(EXTRACT PROVIDED)
----

Custom Model

This guide explains how to run your own custom model using the CellMap Flow CLI via the script interface.

Overview

To run a custom model:

Create a Python script that: - Loads and prepares your model. - Optionally defines how to process each chunk (advanced).
Use the CLI to launch the pipeline.

The CLI command looks like:

cellmap_flow script -s /path/to/your_script.py -d /path/to/input_data.zarr -q gpu_h100 -P cellmap

Minimum Requirements for Custom Scripts

When using cellmap_flow script, your Python script must define a configuration object (typically the global scope) that satisfies the following:

Required Attributes

Your script must define the following global-level variables or attributes:

model (optional): PyTorch model instance. Required if predict is not defined.
predict (optional): Custom callable to run predictions. Required if model is not defined.
read_shape (required): The shape of the input block (in world units or voxels).
write_shape (required): The shape of the output block (i.e., prediction size).
input_voxel_size (required): Size of a voxel in the input data.
output_voxel_size (required): Size of a voxel in the model output.
output_channels (required): Number of channels in the output prediction.
block_shape (required): Shape of each output block (must match write_shape + channels).

Testing Your Script

You can test your script locally using:

cellmap_flow script-server-check -s /path/to/your_script.py -d /path/to/input.zarr

This will simulate a small 2x2x2 chunk to ensure your setup works correctly.

Basic Script Template (PyTorch)

If you’re using PyTorch and your model is compatible with direct inference via .forward() or .eval(), you do not need to define a process_chunk function.

# pip install fly-organelles
from fly_organelles.model import StandardUnet
from funlib.geometry import Coordinate
import torch
import numpy as np

# Voxel size and chunk shape
input_voxel_size = (8, 8, 8)
output_voxel_size = Coordinate((8, 8, 8))
read_shape = Coordinate((178, 178, 178)) * Coordinate(input_voxel_size)
write_shape = Coordinate((56, 56, 56)) * Coordinate(input_voxel_size)

def load_eval_model(num_labels, checkpoint_path):
    model_backbone = StandardUnet(num_labels)
    device = torch.device("cuda" if torch.cuda.is_available() else "cpu")
    checkpoint = torch.load(checkpoint_path, weights_only=True, map_location=device)

----

(WHAT IS REQUIRED)
According to the custom model guide above, what size of chunk does the script-server-check command simulate?

----

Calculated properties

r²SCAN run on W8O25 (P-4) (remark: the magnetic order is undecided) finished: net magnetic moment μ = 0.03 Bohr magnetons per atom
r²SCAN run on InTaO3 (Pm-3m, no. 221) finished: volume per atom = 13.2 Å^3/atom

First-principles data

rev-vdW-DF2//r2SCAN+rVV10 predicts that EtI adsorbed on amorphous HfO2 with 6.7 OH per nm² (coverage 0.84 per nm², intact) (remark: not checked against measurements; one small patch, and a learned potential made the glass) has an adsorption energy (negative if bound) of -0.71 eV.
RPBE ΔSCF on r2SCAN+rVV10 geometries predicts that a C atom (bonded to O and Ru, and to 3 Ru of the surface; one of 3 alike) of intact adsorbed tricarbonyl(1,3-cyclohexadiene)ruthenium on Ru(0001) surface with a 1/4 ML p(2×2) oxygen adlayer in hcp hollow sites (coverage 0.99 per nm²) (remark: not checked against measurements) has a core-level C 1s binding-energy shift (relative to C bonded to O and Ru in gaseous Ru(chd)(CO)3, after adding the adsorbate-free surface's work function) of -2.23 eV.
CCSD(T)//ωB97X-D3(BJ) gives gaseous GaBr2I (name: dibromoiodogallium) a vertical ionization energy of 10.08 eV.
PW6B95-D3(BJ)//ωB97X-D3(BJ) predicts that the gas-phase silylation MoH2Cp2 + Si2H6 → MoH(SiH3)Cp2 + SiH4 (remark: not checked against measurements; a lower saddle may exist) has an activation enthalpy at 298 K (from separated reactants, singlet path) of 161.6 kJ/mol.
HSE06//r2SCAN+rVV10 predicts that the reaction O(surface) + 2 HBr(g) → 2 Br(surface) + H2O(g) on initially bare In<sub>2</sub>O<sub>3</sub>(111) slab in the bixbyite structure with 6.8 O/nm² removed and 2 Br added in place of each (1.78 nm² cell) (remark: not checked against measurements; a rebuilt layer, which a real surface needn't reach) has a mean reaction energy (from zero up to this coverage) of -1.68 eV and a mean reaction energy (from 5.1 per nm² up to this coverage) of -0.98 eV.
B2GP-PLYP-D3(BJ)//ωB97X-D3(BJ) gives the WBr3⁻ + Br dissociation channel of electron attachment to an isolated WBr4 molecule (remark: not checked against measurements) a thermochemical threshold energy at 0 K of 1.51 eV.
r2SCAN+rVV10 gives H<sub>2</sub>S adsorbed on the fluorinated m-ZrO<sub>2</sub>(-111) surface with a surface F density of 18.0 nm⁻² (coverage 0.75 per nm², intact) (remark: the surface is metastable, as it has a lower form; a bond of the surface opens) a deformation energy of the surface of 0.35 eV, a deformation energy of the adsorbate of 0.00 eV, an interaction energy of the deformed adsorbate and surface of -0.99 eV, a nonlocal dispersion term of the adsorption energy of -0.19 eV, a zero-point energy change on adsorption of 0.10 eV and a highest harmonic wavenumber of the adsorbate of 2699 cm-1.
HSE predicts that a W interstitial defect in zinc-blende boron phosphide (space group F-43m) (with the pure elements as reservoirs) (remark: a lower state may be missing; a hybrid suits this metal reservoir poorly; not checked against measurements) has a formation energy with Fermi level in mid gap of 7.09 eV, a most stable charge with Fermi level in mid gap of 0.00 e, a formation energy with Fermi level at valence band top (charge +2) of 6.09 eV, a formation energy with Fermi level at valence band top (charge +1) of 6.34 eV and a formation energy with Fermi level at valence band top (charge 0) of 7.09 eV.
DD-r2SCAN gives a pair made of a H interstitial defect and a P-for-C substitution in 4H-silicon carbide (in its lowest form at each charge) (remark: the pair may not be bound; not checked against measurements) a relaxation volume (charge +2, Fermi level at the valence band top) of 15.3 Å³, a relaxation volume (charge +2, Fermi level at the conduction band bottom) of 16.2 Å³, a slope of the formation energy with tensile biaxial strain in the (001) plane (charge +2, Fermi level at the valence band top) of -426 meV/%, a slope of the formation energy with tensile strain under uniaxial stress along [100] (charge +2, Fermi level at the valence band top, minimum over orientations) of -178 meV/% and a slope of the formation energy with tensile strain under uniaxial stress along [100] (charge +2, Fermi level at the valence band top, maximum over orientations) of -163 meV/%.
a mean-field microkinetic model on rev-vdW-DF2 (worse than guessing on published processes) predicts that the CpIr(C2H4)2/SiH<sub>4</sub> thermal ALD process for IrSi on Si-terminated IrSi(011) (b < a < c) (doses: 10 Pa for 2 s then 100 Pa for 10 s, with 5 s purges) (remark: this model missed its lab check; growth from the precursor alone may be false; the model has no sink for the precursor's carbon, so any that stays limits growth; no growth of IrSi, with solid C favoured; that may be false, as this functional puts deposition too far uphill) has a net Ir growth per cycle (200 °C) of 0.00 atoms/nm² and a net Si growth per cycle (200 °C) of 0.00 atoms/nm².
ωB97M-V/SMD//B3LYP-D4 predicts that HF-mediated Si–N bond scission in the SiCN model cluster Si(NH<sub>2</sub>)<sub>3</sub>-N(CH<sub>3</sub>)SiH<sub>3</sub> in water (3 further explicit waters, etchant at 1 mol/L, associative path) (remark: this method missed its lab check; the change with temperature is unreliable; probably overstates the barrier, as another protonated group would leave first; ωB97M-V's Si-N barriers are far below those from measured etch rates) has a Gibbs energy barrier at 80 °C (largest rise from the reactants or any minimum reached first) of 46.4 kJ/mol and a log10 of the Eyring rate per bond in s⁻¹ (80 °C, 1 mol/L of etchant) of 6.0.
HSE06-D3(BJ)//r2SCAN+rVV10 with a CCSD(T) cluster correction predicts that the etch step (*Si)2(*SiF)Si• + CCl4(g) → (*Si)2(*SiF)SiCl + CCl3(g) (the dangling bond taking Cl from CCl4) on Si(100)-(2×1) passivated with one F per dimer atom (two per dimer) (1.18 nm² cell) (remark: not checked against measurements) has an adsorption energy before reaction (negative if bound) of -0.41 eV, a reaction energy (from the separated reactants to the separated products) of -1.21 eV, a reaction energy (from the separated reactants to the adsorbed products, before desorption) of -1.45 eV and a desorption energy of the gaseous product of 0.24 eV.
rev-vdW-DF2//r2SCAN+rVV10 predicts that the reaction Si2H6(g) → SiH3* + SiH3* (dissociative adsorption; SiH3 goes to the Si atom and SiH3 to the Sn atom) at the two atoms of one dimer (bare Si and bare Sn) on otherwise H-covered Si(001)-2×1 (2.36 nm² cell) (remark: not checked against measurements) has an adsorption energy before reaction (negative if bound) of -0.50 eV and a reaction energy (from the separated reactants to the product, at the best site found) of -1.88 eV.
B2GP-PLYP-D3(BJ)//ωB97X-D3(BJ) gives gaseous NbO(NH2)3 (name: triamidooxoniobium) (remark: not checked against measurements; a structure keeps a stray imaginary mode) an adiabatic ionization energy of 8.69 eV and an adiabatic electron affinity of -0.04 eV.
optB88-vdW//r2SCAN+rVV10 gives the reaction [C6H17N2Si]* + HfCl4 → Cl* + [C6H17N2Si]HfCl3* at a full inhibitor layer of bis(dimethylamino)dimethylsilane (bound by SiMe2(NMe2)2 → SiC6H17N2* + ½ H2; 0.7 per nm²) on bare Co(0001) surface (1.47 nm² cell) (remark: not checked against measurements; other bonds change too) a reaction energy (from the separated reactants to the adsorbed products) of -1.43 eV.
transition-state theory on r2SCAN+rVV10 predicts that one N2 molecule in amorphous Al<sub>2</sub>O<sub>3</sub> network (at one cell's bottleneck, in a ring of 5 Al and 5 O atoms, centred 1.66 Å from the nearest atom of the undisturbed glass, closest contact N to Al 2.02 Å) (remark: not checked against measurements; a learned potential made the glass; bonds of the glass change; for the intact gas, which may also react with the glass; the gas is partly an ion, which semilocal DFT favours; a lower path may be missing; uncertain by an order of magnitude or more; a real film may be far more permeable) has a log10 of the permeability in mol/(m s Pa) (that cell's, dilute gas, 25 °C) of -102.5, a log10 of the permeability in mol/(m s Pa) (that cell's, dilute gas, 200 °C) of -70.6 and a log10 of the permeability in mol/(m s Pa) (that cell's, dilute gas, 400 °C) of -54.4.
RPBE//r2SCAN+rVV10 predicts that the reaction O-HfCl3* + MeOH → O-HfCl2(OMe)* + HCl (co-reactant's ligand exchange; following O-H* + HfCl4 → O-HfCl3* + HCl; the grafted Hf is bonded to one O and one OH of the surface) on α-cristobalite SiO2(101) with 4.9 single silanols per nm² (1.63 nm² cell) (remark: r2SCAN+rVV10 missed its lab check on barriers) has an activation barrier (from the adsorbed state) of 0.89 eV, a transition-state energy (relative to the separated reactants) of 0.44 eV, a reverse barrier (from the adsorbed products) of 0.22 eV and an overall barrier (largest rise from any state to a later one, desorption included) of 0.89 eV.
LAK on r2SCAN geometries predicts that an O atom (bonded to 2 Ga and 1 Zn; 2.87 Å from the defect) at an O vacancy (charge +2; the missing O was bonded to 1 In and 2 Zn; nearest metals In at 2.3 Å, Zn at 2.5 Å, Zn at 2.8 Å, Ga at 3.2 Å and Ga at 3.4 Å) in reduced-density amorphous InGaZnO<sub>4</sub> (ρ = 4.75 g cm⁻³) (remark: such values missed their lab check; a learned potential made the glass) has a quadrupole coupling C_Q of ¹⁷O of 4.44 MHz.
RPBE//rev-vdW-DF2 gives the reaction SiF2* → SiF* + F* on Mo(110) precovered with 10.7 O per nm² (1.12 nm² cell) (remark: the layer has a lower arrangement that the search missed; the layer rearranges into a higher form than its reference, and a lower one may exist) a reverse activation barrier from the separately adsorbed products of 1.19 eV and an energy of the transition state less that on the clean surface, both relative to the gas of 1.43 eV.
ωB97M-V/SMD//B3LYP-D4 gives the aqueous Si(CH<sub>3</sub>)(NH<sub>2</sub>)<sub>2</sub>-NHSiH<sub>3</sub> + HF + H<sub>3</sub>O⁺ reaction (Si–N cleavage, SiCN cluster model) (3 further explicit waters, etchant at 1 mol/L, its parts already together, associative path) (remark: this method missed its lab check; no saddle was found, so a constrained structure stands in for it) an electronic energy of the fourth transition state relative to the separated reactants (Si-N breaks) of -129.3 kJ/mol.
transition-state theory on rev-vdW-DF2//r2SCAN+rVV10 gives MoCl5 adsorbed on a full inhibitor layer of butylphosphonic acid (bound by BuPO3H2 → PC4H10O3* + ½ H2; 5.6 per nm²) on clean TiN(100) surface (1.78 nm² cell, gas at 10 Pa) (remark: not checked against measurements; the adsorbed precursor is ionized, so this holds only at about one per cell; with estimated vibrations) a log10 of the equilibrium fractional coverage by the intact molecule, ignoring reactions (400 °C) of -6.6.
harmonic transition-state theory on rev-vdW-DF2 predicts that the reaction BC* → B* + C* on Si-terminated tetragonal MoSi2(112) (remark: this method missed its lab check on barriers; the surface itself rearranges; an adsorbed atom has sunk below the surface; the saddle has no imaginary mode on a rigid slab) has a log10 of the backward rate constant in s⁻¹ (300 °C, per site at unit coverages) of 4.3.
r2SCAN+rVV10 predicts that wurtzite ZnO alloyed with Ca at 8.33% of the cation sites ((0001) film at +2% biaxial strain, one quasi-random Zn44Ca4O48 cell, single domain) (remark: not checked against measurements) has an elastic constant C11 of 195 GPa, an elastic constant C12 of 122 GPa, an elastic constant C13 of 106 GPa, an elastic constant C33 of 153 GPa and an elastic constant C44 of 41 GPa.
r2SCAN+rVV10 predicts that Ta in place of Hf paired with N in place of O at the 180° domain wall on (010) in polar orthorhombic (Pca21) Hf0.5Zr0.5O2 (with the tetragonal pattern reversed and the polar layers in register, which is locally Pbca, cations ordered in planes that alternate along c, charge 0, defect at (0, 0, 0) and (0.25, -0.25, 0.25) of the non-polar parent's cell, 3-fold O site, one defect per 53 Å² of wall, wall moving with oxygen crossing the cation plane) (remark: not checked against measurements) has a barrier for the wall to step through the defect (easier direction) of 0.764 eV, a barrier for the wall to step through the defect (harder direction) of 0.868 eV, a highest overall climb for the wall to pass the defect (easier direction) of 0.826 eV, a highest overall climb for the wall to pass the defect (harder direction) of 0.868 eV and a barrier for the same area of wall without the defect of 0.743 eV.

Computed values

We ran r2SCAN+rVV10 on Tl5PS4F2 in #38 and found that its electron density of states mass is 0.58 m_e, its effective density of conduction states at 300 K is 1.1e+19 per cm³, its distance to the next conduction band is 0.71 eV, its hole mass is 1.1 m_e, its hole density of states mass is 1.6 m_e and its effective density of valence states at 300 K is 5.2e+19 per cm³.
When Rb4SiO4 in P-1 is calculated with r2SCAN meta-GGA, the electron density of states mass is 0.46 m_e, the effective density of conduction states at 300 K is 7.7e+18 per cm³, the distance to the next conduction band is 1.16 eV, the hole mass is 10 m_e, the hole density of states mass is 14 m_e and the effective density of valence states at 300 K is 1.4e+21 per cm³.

----

(SOLUTION TO THIS PROBLEM)
A small 2x2x2 chunk.